◆ **PROMPT 1**
Using the maximum likelihood notes, explain what assumption lets the joint density `$f(y_1, y_2, \cdots, y_n | \lambda)$` be written as a product of the individual terms `$f(y_i | \lambda)$`. Keep it to one or two sentences.
◆ **PROMPT 2**
According to the maximum likelihood notes, what value is the score function set equal to?
◆ **PROMPT 3**
List every term that the maximum likelihood notes mark with `.vocab[...]`, in order of appearance.

◆ **SOURCE PASSAGE**
··········
We can maximize the .vocab[likelihood function]. Assuming the observations are
i.i.d., in general we have:

`\begin{align*}
\mathcal{L}(\lambda | Y) &= f(y_1, y_2, \cdots, y_n | \lambda)\\
&= f(y_1 | \lambda)f(y_2 | \lambda) \cdots f(y_n | \lambda)\\
&= \prod\limits^{n}_{i = 1} f(y_i | \lambda).
\end{align*}`

The likelihood function is the probability of "seeing our observed data," 
**given** a value of `$\lambda$`. Do not get `$f(y_i | \lambda)$` confused with 
`$f(\lambda | y_i)$`!

.question[
If `$Y_1, Y_2, \cdots, Y_n$` are each i.i.d. distributed with `$Pois(\lambda)$`,
then what is the .vocab[Maximum Likelihood Estimate] (MLE) of `$\lambda$`?
]

---

### Maximum likelihood estimation

For our Poisson example, we thus have:

`\begin{align*}
\mathcal{L}(\lambda | Y) &= \prod\limits^{n}_{i = 1} f(y_i | \lambda)\\
&= \prod\limits_{i = 1}^n \frac{\lambda^y_i e^{-\lambda}}{y_i!}\\
\log \mathcal{L}(\lambda | Y) &= \sum_{i = 1}^n \left( y_i\log \lambda - \lambda - \log y_i! \right)\\
&= \log \lambda \sum_{i = 1}^n y_i - n\lambda - \sum_{i = 1}^n \log y_i!
\end{align*}`

.question[
Why do we maximize the log-likelihood function here?
]

---

### Maximum likelihood estimation

Setting the .vocab[score function] equal to 0:

`\begin{align*}
\frac{\partial}{\partial\lambda}\log \mathcal{L}(\lambda | Y) = \frac{1}{\lambda}\sum_{i = 1}^n y_i - n &\stackrel{set}{=} 0\\
\implies \hat{\lambda} = \frac{1}{n}\sum_{i = 1}^n y_i,
\end{align*}`

as expected. Next, let's verify that `$\hat{\lambda}$` is indeed a maximum:

`\begin{align*}
\frac{\partial^2}{\partial\lambda^2}\log \mathcal{L}(\lambda | Y) &= -\frac{1}{\lambda^2}\sum_{i = 1}^n y_i - n\\
&< 0.
··········
◆ **INFORMATION**
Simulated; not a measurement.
{"formula": "NaDySe2", "space_group": "R-3m", "property": "Seebeck coefficient against doping and temperature", "of": {"carriers": "holes"}, "method": {"name": "Boltzmann equation at a constant relaxation time, on r²SCAN's bands with spin–orbit coupling and without rVV10", "program": "VASP 6.6.1 and BoltzTraP2 26.3.1", "known_error": "In our only tests with gaps over 1 eV in r²SCAN, on three oxides and TiCoSb, whose gaps reach 2.2 eV, it fell short of all 14 measured coefficients, typically by a third."}, "notes": ["The bands are VASP's, with its own PAW files, since our DFT code can't give spin–orbit coupling with the PAW files that we made to hold 4f in the core. So their gap without the coupling can differ from the ground state's.", "BoltzTraP2 interpolated the bands from 224 k-points that symmetry leaves distinct, and misses further points near the edges by about 1 meV.", "Each mass is that of one parabolic band with as many holes and the same conductivity or Seebeck coefficient.", "The values without an axis are for grains of all orientations side by side.", "While one sign of carrier conducts, the coefficient depends on how the relaxation time changes with energy, and not on its length. The second set of values has scattering in proportion to the density of states, which in doped crystals missed measurements by more, nearly always falling short, and sometimes had the wrong sign.", "Doping only moves the Fermi level in the static crystal's bands, which is crude at 10²¹ per cm³. Phonon drag and polarons are left out, and whether the crystal can be so doped or so heated isn't calculated.", "The remaining notes are on the crystal's structure and ground state.", "Dy is calculated as trivalent, with its 4f electrons held in the core, so their moment and levels are left out. Its PAW file is pslibrary's, regenerated with an added f projector that was set by agreement with VASP.", "The gap in r²SCAN+rVV10 is usually too narrow, but the 4f levels that are left out, above all Pr's and Tb's, can really lie inside a wide gap, and make the real one narrower still."], "structure": {"cell": {"a": 4.103, "c": 20.584}, "sites": [["Na", "3a", 0, 0, 0], ["Dy", "3b", 0, 0, 0.5], ["Se", "6c", 0, 0, 0.2442]], "relaxed_in": "r²SCAN+rVV10", "starting_structure": "a calculated one from the Materials Project"}, "values": {"net_doping_per_cm3": [1e+18, 1e+19, 1e+20, 1e+21], "seebeck_coefficient_microvolt_per_K": {"300 K": [456, 266, 127, 45], "600 K": [596, 400, 223, 87], "900 K": [672, 474, 284, 124]}, "seebeck_coefficient_with_scattering_by_density_of_states_microvolt_per_K": {"300 K": [373, 183, 40, 24], "600 K": [490, 294, 122, 44], "900 K": [567, 370, 186, 63]}, "seebeck_coefficient_by_axis_microvolt_per_K": {"a": {"300 K": [451, 260, 119, 45], "600 K": [587, 392, 215, 87], "900 K": [666, 468, 279, 125]}, "c": {"300 K": [509, 321, 182, 47], "600 K": [652, 455, 265, 88], "900 K": [702, 504, 307, 119]}}, "conductivity_over_relaxation_time_1e18_per_ohm_m_s": {"300 K": [0.043, 0.41, 3.2, 23], "600 K": [0.031, 0.31, 2.8, 22], "900 K": [0.026, 0.26, 2.5, 21]}, "conductivity_over_relaxation_time_by_axis_1e18_per_ohm_m_s": {"a": {"300 K": [0.059, 0.56, 4.3, 27], "600 K": [0.041, 0.4, 3.6, 26], "900 K": [0.033, 0.33, 3.1, 25]}, "c": {"300 K": [0.011, 0.11, 1.2, 15], "600 K": [0.013, 0.13, 1.4, 14], "900 K": [0.013, 0.13, 1.3, 13]}}, "fermi_level_below_the_valence_band_top_eV": {"300 K": [-0.07, -0.01, 0.08, 0.26], "600 K": [-0.22, -0.1, 0.04, 0.25], "900 K": [-0.39, -0.21, -0.03, 0.22]}, "conductivity_mass_in_electron_masses": {"300 K": [0.66, 0.68, 0.87, 1.2], "600 K": [0.9, 0.91, 0.99, 1.3], "900 K": [1.1, 1.1, 1.1, 1.3]}, "seebeck_mass_in_electron_masses": {"300 K": [0.74, 0.77, 1.0, 1.5], "600 K": [1.1, 1.1, 1.3, 1.5], "900 K": [1.3, 1.3, 1.4, 1.6]}, "highest_power_factor_over_relaxation_time_1e10_W_per_m_K2_s": {"300 K": 6.8, "600 K": 19, "900 K": 33}, "doping_at_that_power_factor_per_cm3": {"300 K": 3e+20, "600 K": 5e+20, "900 K": 7e+20}, "seebeck_coefficient_at_that_power_factor_microvolt_per_K": {"300 K": 86, "600 K": 129, "900 K": 142}, "with_a_coefficient_of_at_least_100_microvolt_per_K": {"highest_power_factor_over_relaxation_time_1e10_W_per_m_K2_s": {"300 K": 6.5}, "doping_at_that_power_factor_per_cm3": {"300 K": 2e+20}, "seebeck_coefficient_at_that_power_factor_microvolt_per_K": {"300 K": 100}}, "gap_of_these_bands_eV": 2.06}, "ground_state": {"method": "r²SCAN+rVV10", "program": "our DFT code", "energy_above_hull_meV_per_atom": 0, "magnetic_order_without_4f_moments": "none"}, "notes_on_the_results": {"notes": ["The bands have a gap of 2.06 eV, against a gap of 2.22 eV without spin–orbit coupling. The 4f electrons of Dy are held in the core. That leaves out their moments, which would scatter the carriers, and their levels, which may lie in the gap and trap them.", "Within 0.3 eV of their top, the valence bands have maxima at Γ (one valley) and at Γ (one valley, 0.10 eV lower).", "The highest power factor is sought among the dopings of 10¹⁷ to 10²¹ per cm³ that give the coefficient the carriers' own sign, and leave the Fermi level within 0.5 eV of the gap. At 300 K its coefficient is under 100 μV/K in size, so the carriers' own conduction of heat would leave a poor thermoelectric."]}, "run_times": {"this_property": ["VASP, r²SCAN single point, 2 runs (4 atoms): 29 s (49 k-points, light settings) and 72 s (242 k-points) on 4 vCPUs.", "VASP, r²SCAN single point with band energies (4 atoms, 108 k-points, bands at 77 k-points): 90 s on 4 vCPUs (AMD EPYC).", "VASP, r²SCAN+SOC single point with band energies, 3 runs (4 atoms, 108 k-points): from 3.7 min (bands at 50 k-points) to 5.1 min (bands at 121 k-points) on 16 vCPUs, summing to 14 min.", "BoltzTraP2, band interpolation and Boltzmann transport (4 atoms, 4 bands, 224 irreducible k-points): 4 s on 4 vCPUs (Intel Xeon).", "BoltzTraP2, band interpolation and search for valleys (4 atoms, 4 bands, 224 irreducible k-points): 3 s on 4 vCPUs (Intel Xeon).", "Together these used 3.9 vCPU-hours."]}}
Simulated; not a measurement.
{"formula": "K3Cr4O12(PO4)", "space_group": "Cc", "property": "relaxed structure and formation energy", "method": {"name": "r²SCAN", "program": "dft", "known_error": "On oxides and halides in our tests, it missed measured formation enthalpies by 0.07 eV per atom and volumes by 1% on average. Its competing phases and elements may have used any of our builds. Put on one zero, their energies agreed within 0.13 meV per atom in nine of ten, but about one magnetic run in fifty ended in another state."}, "notes": ["The hull is built from a list of measured and predicted phases of these elements, in the same method. Most of those were relaxed by a learned potential and then loosely by DFT, which in a few left the potential's cell as it was.", "In our tests the cohesive energies of 22 transition metals missed by 0.4 eV per atom on average, and a compound carries its elements' errors in proportion.", "A label such as K1 counts that element's sites, in the structure's order.", "Our list of phases has no other structure of this formula, so none was compared.", "In a chromate or an alkali metal's vanadate, the gap in r²SCAN can be too wide, as four were by 15 to 23% in our tests."], "caution": "Some of these results are doubtful; see the notes after them.", "structure": {"cell": {"a": 9.48, "b": 11.595, "c": 14.807, "beta": 106.48}, "sites": [["K", "4a", 0, 0.0165, 0], ["K", "4a", 0.0422, 0.4658, 0.0037], ["K", "4a", 0.4853, 0.2323, 0.2293], ["Cr", "4a", 0.1575, 0.4452, 0.2892], ["Cr", "4a", 0.1746, 0.0673, 0.2834], ["Cr", "4a", 0.2692, 0.2324, 0.9869], ["Cr", "4a", 0.2806, 0.2593, 0.6084], ["P", "4a", 0.4477, 0.259, 0.8251], ["O", "4a", 0.0114, 0.3598, 0.3151], ["O", "4a", 0.0675, 0.1471, 0.3499], ["O", "4a", 0.0918, 0.5157, 0.1938], ["O", "4a", 0.097, 0.234, 0.9341], ["O", "4a", 0.1255, 0.1942, 0.5829], ["O", "4a", 0.141, 0.0665, 0.7911], ["O", "4a", 0.1232, 0.11, 0.1768], ["O", "4a", 0.2157, 0.467, 0.8753], ["O", "4a", 0.2682, 0.3776, 0.5508], ["O", "4a", 0.2864, 0.3616, 0.2817], ["O", "4a", 0.3064, 0.3337, 0.0634], ["O", "4a", 0.3137, 0.1104, 0.0371], ["O", "4a", 0.3458, 0.0925, 0.3301], ["O", "4a", 0.3279, 0.2918, 0.7351], ["O", "4a", 0.4042, 0.1792, 0.5888], ["O", "4a", 0.3805, 0.2544, 0.9067]], "relaxed_in": "r²SCAN", "before_relaxation": {"source": "a calculated one from the Materials Project", "space_group": "Cc", "cell": {"a": 9.702, "b": 12.026, "c": 15.091, "beta": 105.93}, "sites": [["K", "4a", 0, 0.0101, 0], ["K", "4a", 0.0257, 0.4645, 0.0102], ["K", "4a", 0.4561, 0.2246, 0.228], ["Cr", "4a", 0.1425, 0.4376, 0.2967], ["Cr", "4a", 0.15, 0.0606, 0.2703], ["Cr", "4a", 0.2568, 0.2369, 0.9802], ["Cr", "4a", 0.2615, 0.2716, 0.6007], ["P", "4a", 0.433, 0.2681, 0.821], ["O", "4a", 0.0229, 0.3389, 0.334], ["O", "4a", 0.0286, 0.1265, 0.3321], ["O", "4a", 0.0602, 0.4966, 0.1997], ["O", "4a", 0.086, 0.2329, 0.9283], ["O", "4a", 0.0932, 0.2375, 0.5739], ["O", "4a", 0.0968, 0.0666, 0.7476], ["O", "4a", 0.142, 0.128, 0.1755], ["O", "4a", 0.1853, 0.47, 0.8779], ["O", "4a", 0.2817, 0.3943, 0.5598], ["O", "4a", 0.2858, 0.3735, 0.2885], ["O", "4a", 0.2881, 0.332, 0.06], ["O", "4a", 0.306, 0.1158, 0.0257], ["O", "4a", 0.3117, 0.0643, 0.3389], ["O", "4a", 0.3174, 0.2697, 0.7282], ["O", "4a", 0.3514, 0.1802, 0.5612], ["O", "4a", 0.3591, 0.2745, 0.8983]]}}, "values": {"formation_energy_eV_per_atom": -2.002, "energy_above_hull_meV_per_atom": 18, "cohesive_energy_eV_per_atom": 4.72, "band_gap_eV": 3.1, "gap_is_direct": true, "least_direct_gap_eV": 3.1, "density_g_per_cm3": 2.61, "volume_Å3_per_atom": 16.26, "magnetic_order": "none", "dimensions_of_bonding": 3, "is_polar": true, "nearest_neighbours_Å": {"P–O": 1.52, "Cr–O": 1.59, "K–O": 2.66}, "neighbours": {"K1": "8 O at 2.77 to 3.12 Å [1 more O at 3.40 Å]", "K2": "9 O (8 at 2.66 to 2.98 and 1 at 3.39 Å) [1 more O at 3.79 Å]", "K3": "9 O at 2.69 to 3.24 Å [1 more O at 3.48 Å]", "Cr1, Cr2, Cr3 and Cr4": "4 O (3 at 1.59 to 1.60 and 1 at 1.82 to 1.85 Å) [CrO₄ tetrahedron, uneven bonds, angles 106 to 112°]", "P": "4 O (1 at 1.52, 2 at 1.53 and 1 at 1.54 Å)", "O1, O2 and O14": "1 P at 1.53 to 1.54 Å, 1 Cr at 1.83 to 1.85 Å (P–O–Cr 135 to 148°) and 1 K at 3.12 to 3.39 Å", "O3, O5, O8, O9 and O13": "1 Cr at 1.60 Å and 2 K at 2.74 to 2.97 Å", "O4, O11 and O12": "1 Cr at 1.60 Å and 3 K at 2.82 to 3.18 Å", "O6, O7, O10 and O15": "1 Cr at 1.59 Å and 1 K at 2.66 to 2.77 Å", "O16": "1 P at 1.52 Å and 1 Cr at 1.82 Å (P–O–Cr 168°)"}, "shortest_distances_of_other_pairs_Å": {"K–Cr": 3.51}, "lowest_mixture_of_other_formulas": [{"formula": "K2Cr2O7", "space_group": "C2/c", "share_of_atoms": 0.458, "formation_energy_eV_per_atom": -2.031, "structure_is_from": "the Materials Project"}, {"formula": "KCr3O8", "space_group": "C2/m", "share_of_atoms": 0.25, "formation_energy_eV_per_atom": -2.062, "structure_is_from": "the Materials Project"}, {"formula": "KCrP2O7", "space_group": "P2_1/c", "share_of_atoms": 0.229, "formation_energy_eV_per_atom": -2.493, "structure_is_from": "the Materials Project"}, {"formula": "O2", "space_group": "C2/m", "share_of_atoms": 0.062, "formation_energy_eV_per_atom": -0.028, "structure_is_from": "the Materials Project"}], "energy_above_that_mixture_meV_per_atom": 18}, "measured": ["Measured: volume 16.47 Å³/atom (diffraction)."], "notes_on_the_results": {"notes": ["DFT reaches this structure both by itself and after a learned potential has taken the relaxation's first steps. No distortion of lower symmetry was looked for, except any that an order of spins or orbitals brings, so the crystal may be unstable against one.", "The crystal's relaxation moved far from the starting structure.", "Through its 4 O, each Cr shares a corner with 1 P. Through its 4 O, P shares corners with 4 Cr. That count leaves out K.", "The formation energy is relative to bcc K, antiferromagnetic bcc Cr, black P (measured enthalpies usually start from red P or else from white P, which lies higher) and O₂ molecules.", "No moments survive from a start with parallel spins.", "The band gap is direct, at Γ. The valence bands are as high at the zone-boundary point k = (0, 1, 0.5), to within 0.01 eV. Here k is in the reciprocal axes of the conventional cell."]}, "run_times": {"relaxation_and_ground_state": ["The learned potential PET-OMat, first guess at the structure, which DFT may not use (48 atoms): 15 s on 4 vCPUs (Intel Xeon).", "r²SCAN single point, 3 runs (48 atoms): from 23 s (12 k-points, spin-polarised) to 28 s (48 k-points) on 16 vCPUs, summing to 76 s.", "r²SCAN relaxation, 2 runs (48 atoms): 23 s (9 k-points, 8 steps) and 32 s (12 k-points, 7 steps) on 16 vCPUs (AMD EPYC).", "r²SCAN single point with band energies, 2 runs (48 atoms, 12 k-points): 30 s (bands at 26 k-points) and 51 s (bands at 53 k-points) on 16 vCPUs (AMD EPYC).", "Together these used 58 vCPU-minutes."]}}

true, "kinetic_energy": "F 99%"}, {"frequency_cm-1": 450, "symmetry": "Bu (⊥ b)", "relative_intensity": 55, "raman_active": false, "kinetic_energy": "F 89%", "motion": "stretches Hf–F antisymmetrically"}, {"frequency_cm-1": 456, "symmetry": "Ag", "relative_intensity": null, "raman_active": true, "kinetic_energy": "F 100%", "motion": "stretches Hf–F symmetrically"}, {"frequency_cm-1": 457, "symmetry": "Bg", "relative_intensity": null, "raman_active": true, "kinetic_energy": "F 100%", "motion": "stretches Hf–F symmetrically"}, {"frequency_cm-1": 479, "symmetry": "Ag", "relative_intensity": null, "raman_active": true, "kinetic_energy": "F 89%", "motion": "stretches Hf–F antisymmetrically"}, {"frequency_cm-1": 484, "symmetry": "Bg", "relative_intensity": null, "raman_active": true, "kinetic_energy": "F 93%", "motion": "stretches Hf–F antisymmetrically"}, {"frequency_cm-1": 493, "symmetry": "Au (∥ b)", "relative_intensity": 10, "raman_active": false, "kinetic_energy": "F 82%, Hf 17%", "motion": "stretches Hf–F"}, {"frequency_cm-1": 496, "symmetry": "Ag", "relative_intensity": null, "raman_active": true, "kinetic_energy": "F 96%", "motion": "stretches Hf–F antisymmetrically"}, {"frequency_cm-1": 498, "symmetry": "Au (∥ b)", "relative_intensity": 2, "raman_active": false, "kinetic_energy": "F 99%", "motion": "stretches Hf–F"}, {"frequency_cm-1": 511, "symmetry": "Bu (⊥ b)", "relative_intensity": 34, "raman_active": false, "kinetic_energy": "F 94%", "motion": "stretches Hf–F antisymmetrically"}, {"frequency_cm-1": 514, "symmetry": "Bg", "relative_intensity": null, "raman_active": true, "kinetic_energy": "F 87%", "motion": "stretches Hf–F antisymmetrically"}, {"frequency_cm-1": 514, "symmetry": "Ag", "relative_intensity": null, "raman_active": true, "kinetic_energy": "F 87%", "motion": "stretches Hf–F antisymmetrically"}, {"frequency_cm-1": 516, "symmetry": "Au (∥ b)", "relative_intensity": 76, "raman_active": false, "kinetic_energy": "F 87%", "motion": "stretches Hf–F antisymmetrically"}, {"frequency_cm-1": 519, "symmetry": "Bu (⊥ b)", "relative_intensity": 52, "raman_active": false, "kinetic_energy": "F 92%", "motion": "stretches Hf–F antisymmetrically"}, {"frequency_cm-1": 533, "symmetry": "Bg", "relative_intensity": null, "raman_active": true, "kinetic_energy": "F 90%", "motion": "stretches Hf–F antisymmetrically"}, {"frequency_cm-1": 607, "symmetry": "Bg", "relative_intensity": null, "raman_active": true, "kinetic_energy": "F 99%", "motion": "stretches Hf–F"}, {"frequency_cm-1": 608, "symmetry": "Ag", "relative_intensity": null, "raman_active": true, "kinetic_energy": "F 100%", "motion": "stretches Hf–F"}, {"frequency_cm-1": 608, "symmetry": "Bu (⊥ b)", "relative_intensity": 0, "raman_active": false, "kinetic_energy": "F 100%", "motion": "stretches Hf–F"}, {"frequency_cm-1": 609, "symmetry": "Au (∥ b)", "relative_intensity": 0, "raman_active": false, "kinetic_energy": "F 100%", "motion": "stretches Hf–F"}]}, "ground_state": {"method": "r²SCAN", "program": "dft", "energy_above_hull_meV_per_atom": 15, "magnetic_order": "none"}, "notes_on_the_results": {"notes": ["The Born charges, as means over directions and each element's atoms, are 2.53 for Sr, 4.39 for Hf and −1.15 for F. A line's dipole needn't follow from the mean Born charges, since their principal values run from −2.24 to −0.59 for F.", "The remaining notes are on the crystal's structure and ground state.", "The crystal lies 15 meV per atom above another structure of this formula, one from OQMD in space group Cmme."]}, "run_times": {"this_property": ["r²SCAN DFPT Γ-point phonons, permittivity and Born charges with their ground state (32 atoms, 24 k-points, further k-points of its own for the field's response): 2.3 min on 16 vCPUs (AMD EPYC)."]}}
··········
◆ **ANSWER SPACE 1**
The observations are assumed to be i.i.d. Under that assumption, the joint density becomes `$f(y_1 | \lambda)f(y_2 | \lambda) \cdots f(y_n | \lambda)$`, which is the product of `$f(y_i | \lambda)$` for i from 1 to n.

◆ **ANSWER SPACE 2**
0

◆ **ANSWER SPACE 3**
- likelihood function
- Maximum Likelihood Estimate
- score function